Outline of the permutation importance algorithm
-----------------------------------------------
- Inputs: fitted predictive model :math:`m`, tabular dataset (training or
validation) :math:`D`.
- Compute the reference score :math:`s` of the model :math:`m` on data
:math:`D` (for instance the accuracy for a classifier or the :math:`R^2` for
a regressor).
- For each feature :math:`j` (column of :math:`D`):
- For each repetition :math:`k` in :math:`{1, ..., K}`:
- Randomly shuffle column :math:`j` of dataset :math:`D` to generate a
corrupted version of the data named :math:`\tilde{D}_{k,j}`.
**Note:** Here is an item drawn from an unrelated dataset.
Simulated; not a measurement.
{"formula": "Tl2SeO4", "space_group": "Pnma", "property": "relaxed structure and ground state", "method": {"name": "vdW-DF2", "program": "VASP 6.6.1", "in_general": "The crystal is relaxed with density functional theory in VASP, a plane-wave PAW code, using vdW-DF2, a nonlocal van der Waals functional, with spin. DFT starts from a learned potential's guess (PET-MAD or PET-OMat) where that lies near the starting structure, and from the starting structure too where the guess goes far. A few collinear magnetic orders are tried wherever a moment survives, and the relaxation keeps the starting symmetry unless such an order lowers it. All this is at 0 K, for perfectly ordered crystals, without zero-point energy, spin–orbit coupling or a Hubbard U. VASP gives the energies, forces and stresses, and our own optimiser moves the atoms and the cell, with the stress corrected for the finite cutoff.", "caveats": ["Spin–orbit coupling, which is left out, may narrow this gap. In our tests on 202 insulators with thallium, pooled over methods from PBE and r²SCAN to hybrids and G₀W₀, it took 0.15 eV off the gap in the median, and up to 1.0."]}, "structure": {"cell": {"a": 8.176, "b": 6.41, "c": 11.09}, "sites": [["Tl", "4c", -0.008, 0.25, 0.2123], ["Tl", "4c", 0.3255, 0.25, 0.9221], ["Se", "4c", 0.2923, 0.25, 0.5848], ["O", "4c", 0.1861, 0.25, 0.4515], ["O", "4c", 0.4967, 0.25, 0.5554], ["O", "8d", 0.2402, 0.0326, 0.6657]], "relaxed_in": "vdW-DF2", "starting_structure": "a measured one from the Crystallography Open Database", "before_relaxation": {"space_group": "Pnma", "cell": {"a": 7.938, "b": 6.084, "c": 10.965}, "sites": [["Tl", "4c", 0.0017, 0.25, 0.2162], ["Tl", "4c", 0.3283, 0.25, 0.9164], ["Se", "4c", 0.2915, 0.25, 0.5784], ["O", "4c", 0.218, 0.25, 0.4399], ["O", "4c", 0.495, 0.25, 0.5768], ["O", "8d", 0.2202, 0.032, 0.6448]]}}, "values": {"volume_Å3_per_atom": 20.76, "density_g_per_cm3": 6.3, "formation_energy_eV_per_atom": -0.936, "band_gap_eV": 2.98, "least_direct_gap_eV": 3.08, "magnetic_order": "none"}, "measured": ["Measured at 30 K: a = 7.938 Å, b = 6.084 Å and c = 10.965 Å (Journal of Solid State Chemistry 177, 1127, 2004; COD 1533173). The relaxed volume is 9.8% larger. In the measured cell, the relaxed fractional coordinates put every atom within 0.29 Å of its measured place."], "notes_on_the_results": {"notes": ["Relaxed Tl₂SeO₄: space group Pnma, 28 atoms in the primitive cell, 20.76 Å³ per atom, 6.30 g/cm³", "Neighbours: Tl1 has 7 O at 2.89 to 3.09 Å [2 more O at 3.65 Å]. Tl2 has 8 O (1 at 2.70 and 7 at 3.22 to 3.30 Å) [2 more O at 3.79 Å]. Se has 4 O (1 at 1.70 and 3 at 1.71 Å) [SeO₄ tetrahedron]. O1 has 1 Se at 1.71 Å and 5 Tl (2 at 3.09, 2 at 3.22 and 1 at 3.26 Å). O2 has 1 Se at 1.70 Å and 2 Tl at 2.70 and 2.97 Å. O3 has 1 Se at 1.71 Å and 2 Tl at 2.89 and 2.95 Å.", "DFT ends in this structure from the starting structure. From a learned potential's guess it ends with 24 of the 28 atoms over 0.15 Å from their places here, by up to 0.78 Å for O, in a cell that is strained by up to 5%. That is 7 meV lower for all 28 atoms together.", "Formation energy: −0.936 eV per atom, from hcp Tl (space group P6_3/mmc), trigonal Se (space group P3_121) and O₂ molecules.", "Magnetism: no moments survive from a start with parallel spins.", "Band gap (vdW-DF2): 2.98 eV, indirect, from the zone-boundary point k = (0, 0.5, 0) to a point near k = (0.33, 0, 0). The least direct gap is 3.08 eV, at a point near k = (0.37, 0.5, 0.5). Spin–orbit coupling, which is left out, may narrow this gap. In our tests on 202 insulators with thallium, pooled over methods from PBE and r²SCAN to hybrids and G₀W₀, it took 0.15 eV off the gap in the median, and up to 1.0. Here k is in the reciprocal axes of the conventional cell."]}, "run_times": {"this_calculation": ["The learned potential PET-MAD, first guess at the structure, which DFT may not use (28 atoms): 12 s on 4 vCPUs (AMD EPYC).", "VASP, vdW-DF2 single point, 2 runs (28 atoms, 12 k-points, spin-polarised, light settings): 2.2 to 3.9 min each on 32 vCPUs.", "The learned potential PET-OMat, finite-difference Hessian to precondition DFT's relaxation, 5 runs (28 atoms): 9 to 17 s each on 4 vCPUs (AMD EPYC), summing to 73 s.", "VASP, vdW-DF2 relaxation, 5 runs (28 atoms): from 6.9 min (36 k-points, 3 steps) to 15 min (12 k-points, 11 steps) on 32 vCPUs (AMD EPYC), summing to 57 min.", "VASP, vdW-DF2 single point with band energies (28 atoms, 18 k-points, bands at 128 k-points): 13 min on 32 vCPUs (AMD EPYC).", "Together these used 40 vCPU-hours."]}}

- Compute the score :math:`s_{k,j}` of model :math:`m` on corrupted data
:math:`\tilde{D}_{k,j}`.
- Compute importance :math:`i_j` for feature :math:`f_j` defined as:
.. math:: i_j = s - \frac{1}{K} \sum_{k=1}^{K} s_{k,j}
Relation to impurity-based importance in trees
----------------------------------------------
Tree-based models provide an alternative measure of :ref:`feature importances
based on the mean decrease in impurity `
(MDI). Impurity is quantified by the splitting criterion of the decision trees
(Gini, Log Loss or Mean Squared Error). However, this method can give high
importance to features that may not be predictive on unseen data when the model
is overfitting. Permutation-based feature importance, on the other hand, avoids
this issue, since it can be computed on unseen data.
Furthermore, impurity-based feature importance for trees are **strongly
biased** and **favor high cardinality features** (typically numerical features)
over low cardinality features such as binary features or categorical variables
with a small number of possible categories.
Permutation-based feature importances do not exhibit such a bias. Additionally,
the permutation feature importance may be computed performance metric on the
model predictions and can be used to analyze any model class (not
just tree-based models).
The following example highlights the limitations of impurity-based feature
importance in contrast to permutation-based feature importance:
:ref:`sphx_glr_auto_examples_inspection_plot_permutation_importance.py`.
Misleading values on strongly correlated features
-------------------------------------------------
When two features are correlated and one of the features is permuted, the model
will still have access to the feature through its correlated feature. This will
result in a lower importance value for both features, where they might
*actually* be important.
One way to handle this is to cluster features that are correlated and only
keep one feature from each cluster. This strategy is explored in the following
example:
:ref:`sphx_glr_auto_examples_inspection_plot_permutation_importance_multicollinear.py`.
.. topic:: Examples:
* :ref:`sphx_glr_auto_examples_inspection_plot_permutation_importance.py`
* :ref:`sphx_glr_auto_examples_inspection_plot_permutation_importance_multicollinear.py`
.. topic:: References:
.. [1] L. Breiman, :doi:`"Random Forests" <10.1023/A:1010933404324>`,
Machine Learning, 45(1), 5-32, 2001.